**EXERCISE PROMPT**
What appears from the first line of the data below through the line containing "AlBN2, Pm, +2.4%", both included, should be copied exactly, and nothing else.

SUPPLIED RECORDS: Begin

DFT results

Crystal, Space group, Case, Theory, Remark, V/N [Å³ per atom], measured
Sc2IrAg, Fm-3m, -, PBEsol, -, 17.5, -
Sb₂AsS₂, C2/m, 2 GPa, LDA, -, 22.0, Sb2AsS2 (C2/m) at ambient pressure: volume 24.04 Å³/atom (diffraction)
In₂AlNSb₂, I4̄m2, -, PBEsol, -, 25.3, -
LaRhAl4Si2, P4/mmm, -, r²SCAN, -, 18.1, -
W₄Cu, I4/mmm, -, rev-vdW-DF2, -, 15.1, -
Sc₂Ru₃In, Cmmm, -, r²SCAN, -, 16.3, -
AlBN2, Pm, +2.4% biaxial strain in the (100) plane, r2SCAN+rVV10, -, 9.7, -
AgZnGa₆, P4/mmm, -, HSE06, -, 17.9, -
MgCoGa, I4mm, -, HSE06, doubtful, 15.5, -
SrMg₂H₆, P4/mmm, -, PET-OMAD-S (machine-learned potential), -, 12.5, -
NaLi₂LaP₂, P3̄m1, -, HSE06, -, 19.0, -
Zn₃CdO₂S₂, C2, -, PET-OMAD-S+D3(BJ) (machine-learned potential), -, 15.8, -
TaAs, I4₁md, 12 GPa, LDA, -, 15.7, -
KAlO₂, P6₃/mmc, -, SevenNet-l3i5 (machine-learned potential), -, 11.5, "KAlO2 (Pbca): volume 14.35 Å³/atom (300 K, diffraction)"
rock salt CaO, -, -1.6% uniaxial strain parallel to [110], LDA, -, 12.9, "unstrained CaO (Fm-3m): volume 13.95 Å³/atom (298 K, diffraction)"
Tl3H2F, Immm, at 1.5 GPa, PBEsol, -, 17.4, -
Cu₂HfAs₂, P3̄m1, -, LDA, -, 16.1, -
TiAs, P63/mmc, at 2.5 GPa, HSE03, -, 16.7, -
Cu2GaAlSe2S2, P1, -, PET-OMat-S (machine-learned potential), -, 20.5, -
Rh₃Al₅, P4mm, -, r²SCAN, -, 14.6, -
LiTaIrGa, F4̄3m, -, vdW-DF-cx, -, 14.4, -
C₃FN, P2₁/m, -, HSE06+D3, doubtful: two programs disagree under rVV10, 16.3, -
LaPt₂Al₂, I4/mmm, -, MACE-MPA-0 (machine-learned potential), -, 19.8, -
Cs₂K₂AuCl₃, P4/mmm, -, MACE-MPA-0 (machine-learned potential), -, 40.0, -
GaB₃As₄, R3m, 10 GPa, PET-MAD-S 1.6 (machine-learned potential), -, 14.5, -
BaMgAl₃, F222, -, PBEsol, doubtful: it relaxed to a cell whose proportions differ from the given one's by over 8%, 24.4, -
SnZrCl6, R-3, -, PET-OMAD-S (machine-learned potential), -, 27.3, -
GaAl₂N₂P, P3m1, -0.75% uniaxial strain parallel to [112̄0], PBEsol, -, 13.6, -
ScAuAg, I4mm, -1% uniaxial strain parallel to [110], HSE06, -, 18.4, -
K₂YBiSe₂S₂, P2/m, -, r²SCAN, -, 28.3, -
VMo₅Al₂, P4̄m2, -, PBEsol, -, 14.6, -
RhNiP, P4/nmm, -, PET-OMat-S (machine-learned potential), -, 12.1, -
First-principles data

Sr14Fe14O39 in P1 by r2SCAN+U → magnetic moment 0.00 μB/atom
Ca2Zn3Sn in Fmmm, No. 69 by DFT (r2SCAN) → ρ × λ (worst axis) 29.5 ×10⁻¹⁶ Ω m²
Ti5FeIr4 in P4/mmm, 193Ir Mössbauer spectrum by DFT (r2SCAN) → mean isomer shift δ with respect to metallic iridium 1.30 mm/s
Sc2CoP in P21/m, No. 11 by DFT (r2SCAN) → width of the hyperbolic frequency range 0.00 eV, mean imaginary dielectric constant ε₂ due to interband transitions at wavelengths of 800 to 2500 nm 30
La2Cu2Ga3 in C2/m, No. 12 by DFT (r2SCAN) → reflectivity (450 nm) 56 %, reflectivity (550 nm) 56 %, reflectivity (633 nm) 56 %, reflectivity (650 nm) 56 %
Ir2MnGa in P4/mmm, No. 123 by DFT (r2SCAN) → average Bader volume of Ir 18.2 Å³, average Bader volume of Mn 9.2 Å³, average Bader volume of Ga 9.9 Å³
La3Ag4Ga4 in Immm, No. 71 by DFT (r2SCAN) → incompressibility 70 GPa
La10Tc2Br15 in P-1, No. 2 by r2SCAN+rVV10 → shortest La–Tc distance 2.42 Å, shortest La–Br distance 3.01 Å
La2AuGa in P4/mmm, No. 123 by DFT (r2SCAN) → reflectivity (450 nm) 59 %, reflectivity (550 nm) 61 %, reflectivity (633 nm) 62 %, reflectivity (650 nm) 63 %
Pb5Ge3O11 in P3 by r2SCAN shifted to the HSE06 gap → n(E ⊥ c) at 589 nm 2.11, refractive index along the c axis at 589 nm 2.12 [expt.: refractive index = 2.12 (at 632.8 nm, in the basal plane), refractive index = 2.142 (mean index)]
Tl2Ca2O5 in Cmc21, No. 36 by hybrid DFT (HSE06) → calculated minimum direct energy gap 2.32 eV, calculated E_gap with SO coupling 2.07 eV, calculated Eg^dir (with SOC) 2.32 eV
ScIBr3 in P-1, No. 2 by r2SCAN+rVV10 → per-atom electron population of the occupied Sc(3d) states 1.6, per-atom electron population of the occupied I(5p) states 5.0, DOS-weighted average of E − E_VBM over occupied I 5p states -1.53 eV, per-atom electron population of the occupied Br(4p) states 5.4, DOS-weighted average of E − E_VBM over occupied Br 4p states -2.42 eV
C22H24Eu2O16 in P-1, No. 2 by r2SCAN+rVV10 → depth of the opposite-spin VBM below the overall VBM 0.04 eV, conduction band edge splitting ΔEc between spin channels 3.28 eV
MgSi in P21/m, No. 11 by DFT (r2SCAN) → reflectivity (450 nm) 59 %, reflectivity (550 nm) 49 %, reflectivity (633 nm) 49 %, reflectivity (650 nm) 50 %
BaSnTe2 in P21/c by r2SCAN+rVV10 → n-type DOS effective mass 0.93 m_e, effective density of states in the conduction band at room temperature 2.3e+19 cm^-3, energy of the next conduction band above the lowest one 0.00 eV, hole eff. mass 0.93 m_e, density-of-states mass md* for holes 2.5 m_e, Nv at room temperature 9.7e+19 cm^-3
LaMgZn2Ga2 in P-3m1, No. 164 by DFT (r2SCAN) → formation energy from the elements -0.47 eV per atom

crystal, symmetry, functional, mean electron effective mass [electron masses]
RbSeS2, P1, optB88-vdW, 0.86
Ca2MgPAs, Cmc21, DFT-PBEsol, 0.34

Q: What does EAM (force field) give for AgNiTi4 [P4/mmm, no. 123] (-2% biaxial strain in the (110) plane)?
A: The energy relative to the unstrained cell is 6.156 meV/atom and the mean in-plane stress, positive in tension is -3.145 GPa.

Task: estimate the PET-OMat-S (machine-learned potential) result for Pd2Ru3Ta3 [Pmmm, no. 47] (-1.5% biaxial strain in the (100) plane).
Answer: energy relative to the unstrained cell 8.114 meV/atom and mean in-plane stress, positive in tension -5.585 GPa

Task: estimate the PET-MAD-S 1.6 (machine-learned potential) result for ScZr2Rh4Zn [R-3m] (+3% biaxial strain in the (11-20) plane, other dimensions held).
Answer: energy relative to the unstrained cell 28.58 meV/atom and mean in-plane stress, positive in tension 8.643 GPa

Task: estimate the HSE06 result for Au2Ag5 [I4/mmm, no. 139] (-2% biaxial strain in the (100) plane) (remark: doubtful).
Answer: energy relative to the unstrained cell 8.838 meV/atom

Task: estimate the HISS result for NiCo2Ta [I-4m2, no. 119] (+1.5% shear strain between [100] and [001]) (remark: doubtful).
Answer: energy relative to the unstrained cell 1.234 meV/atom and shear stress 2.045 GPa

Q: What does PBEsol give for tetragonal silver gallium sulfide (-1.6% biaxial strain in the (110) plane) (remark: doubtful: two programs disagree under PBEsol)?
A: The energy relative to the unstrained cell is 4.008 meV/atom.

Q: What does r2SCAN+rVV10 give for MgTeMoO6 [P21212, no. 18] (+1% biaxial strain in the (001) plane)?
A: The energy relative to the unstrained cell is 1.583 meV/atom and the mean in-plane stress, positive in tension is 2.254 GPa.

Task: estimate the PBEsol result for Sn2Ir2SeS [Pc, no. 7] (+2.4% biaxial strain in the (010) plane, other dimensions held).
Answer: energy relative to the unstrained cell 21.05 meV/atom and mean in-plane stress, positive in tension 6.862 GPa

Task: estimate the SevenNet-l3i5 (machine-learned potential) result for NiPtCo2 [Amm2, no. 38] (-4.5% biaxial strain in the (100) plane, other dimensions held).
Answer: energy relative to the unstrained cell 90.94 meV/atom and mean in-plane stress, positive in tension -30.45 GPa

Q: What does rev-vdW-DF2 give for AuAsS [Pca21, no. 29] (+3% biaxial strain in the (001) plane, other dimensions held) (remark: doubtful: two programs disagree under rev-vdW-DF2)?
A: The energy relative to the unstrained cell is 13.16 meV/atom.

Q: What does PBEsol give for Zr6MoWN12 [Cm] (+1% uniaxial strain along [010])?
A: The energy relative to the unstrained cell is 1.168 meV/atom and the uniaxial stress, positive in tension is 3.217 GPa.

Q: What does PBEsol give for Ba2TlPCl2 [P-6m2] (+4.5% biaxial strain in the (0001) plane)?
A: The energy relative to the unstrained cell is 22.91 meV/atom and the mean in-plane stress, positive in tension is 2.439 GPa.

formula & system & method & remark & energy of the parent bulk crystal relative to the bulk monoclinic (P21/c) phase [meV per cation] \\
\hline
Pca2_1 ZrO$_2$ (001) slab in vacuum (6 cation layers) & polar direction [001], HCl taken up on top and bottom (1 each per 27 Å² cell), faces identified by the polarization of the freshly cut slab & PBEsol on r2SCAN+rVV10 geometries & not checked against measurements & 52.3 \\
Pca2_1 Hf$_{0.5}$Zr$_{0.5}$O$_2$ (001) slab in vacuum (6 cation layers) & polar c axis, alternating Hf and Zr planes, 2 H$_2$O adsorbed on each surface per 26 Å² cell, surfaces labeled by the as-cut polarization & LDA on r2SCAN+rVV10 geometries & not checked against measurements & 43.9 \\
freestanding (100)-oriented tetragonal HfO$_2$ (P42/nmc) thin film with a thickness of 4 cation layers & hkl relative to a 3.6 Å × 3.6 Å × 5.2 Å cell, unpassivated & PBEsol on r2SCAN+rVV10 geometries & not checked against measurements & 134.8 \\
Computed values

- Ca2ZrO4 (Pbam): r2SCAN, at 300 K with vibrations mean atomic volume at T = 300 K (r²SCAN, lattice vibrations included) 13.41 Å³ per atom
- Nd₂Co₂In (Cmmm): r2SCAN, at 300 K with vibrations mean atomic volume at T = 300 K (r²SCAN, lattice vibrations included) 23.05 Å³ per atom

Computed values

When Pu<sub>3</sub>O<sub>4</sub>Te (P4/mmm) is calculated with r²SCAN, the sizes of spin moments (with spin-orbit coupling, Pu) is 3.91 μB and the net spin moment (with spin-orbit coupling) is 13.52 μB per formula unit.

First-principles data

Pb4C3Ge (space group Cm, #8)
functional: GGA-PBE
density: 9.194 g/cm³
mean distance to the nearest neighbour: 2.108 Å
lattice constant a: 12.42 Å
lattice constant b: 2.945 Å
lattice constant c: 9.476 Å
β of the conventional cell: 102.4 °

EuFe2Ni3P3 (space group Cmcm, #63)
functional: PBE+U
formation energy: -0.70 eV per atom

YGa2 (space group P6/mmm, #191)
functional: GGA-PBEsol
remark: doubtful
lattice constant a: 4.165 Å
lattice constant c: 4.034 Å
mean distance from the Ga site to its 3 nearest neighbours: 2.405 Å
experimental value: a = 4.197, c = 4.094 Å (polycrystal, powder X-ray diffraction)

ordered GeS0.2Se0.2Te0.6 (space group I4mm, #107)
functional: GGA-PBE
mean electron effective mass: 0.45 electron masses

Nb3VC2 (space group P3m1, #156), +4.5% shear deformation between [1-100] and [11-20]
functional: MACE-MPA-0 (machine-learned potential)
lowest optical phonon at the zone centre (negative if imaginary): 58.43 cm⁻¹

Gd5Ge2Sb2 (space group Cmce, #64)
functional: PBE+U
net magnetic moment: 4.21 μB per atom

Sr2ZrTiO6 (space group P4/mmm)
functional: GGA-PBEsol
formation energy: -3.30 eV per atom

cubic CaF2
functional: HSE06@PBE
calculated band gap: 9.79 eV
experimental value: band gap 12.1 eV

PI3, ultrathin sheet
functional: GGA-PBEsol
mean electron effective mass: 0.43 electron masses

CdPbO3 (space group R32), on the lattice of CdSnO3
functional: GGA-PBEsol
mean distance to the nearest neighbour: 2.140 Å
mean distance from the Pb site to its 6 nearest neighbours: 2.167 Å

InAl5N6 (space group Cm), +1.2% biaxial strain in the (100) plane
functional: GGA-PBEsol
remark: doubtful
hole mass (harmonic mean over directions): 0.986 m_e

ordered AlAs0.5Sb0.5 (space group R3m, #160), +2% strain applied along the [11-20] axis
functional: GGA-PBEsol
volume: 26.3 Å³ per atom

SUPPLIED RECORDS: End

**WRITTEN REPLY**
DFT results

Crystal, Space group, Case, Theory, Remark, V/N [Å³ per atom], measured
Sc2IrAg, Fm-3m, -, PBEsol, -, 17.5, -
Sb₂AsS₂, C2/m, 2 GPa, LDA, -, 22.0, Sb2AsS2 (C2/m) at ambient pressure: volume 24.04 Å³/atom (diffraction)
In₂AlNSb₂, I4̄m2, -, PBEsol, -, 25.3, -
LaRhAl4Si2, P4/mmm, -, r²SCAN, -, 18.1, -
W₄Cu, I4/mmm, -, rev-vdW-DF2, -, 15.1, -
Sc₂Ru₃In, Cmmm, -, r²SCAN, -, 16.3, -
AlBN2, Pm, +2.4% biaxial strain in the (100) plane, r2SCAN+rVV10, -, 9.7, -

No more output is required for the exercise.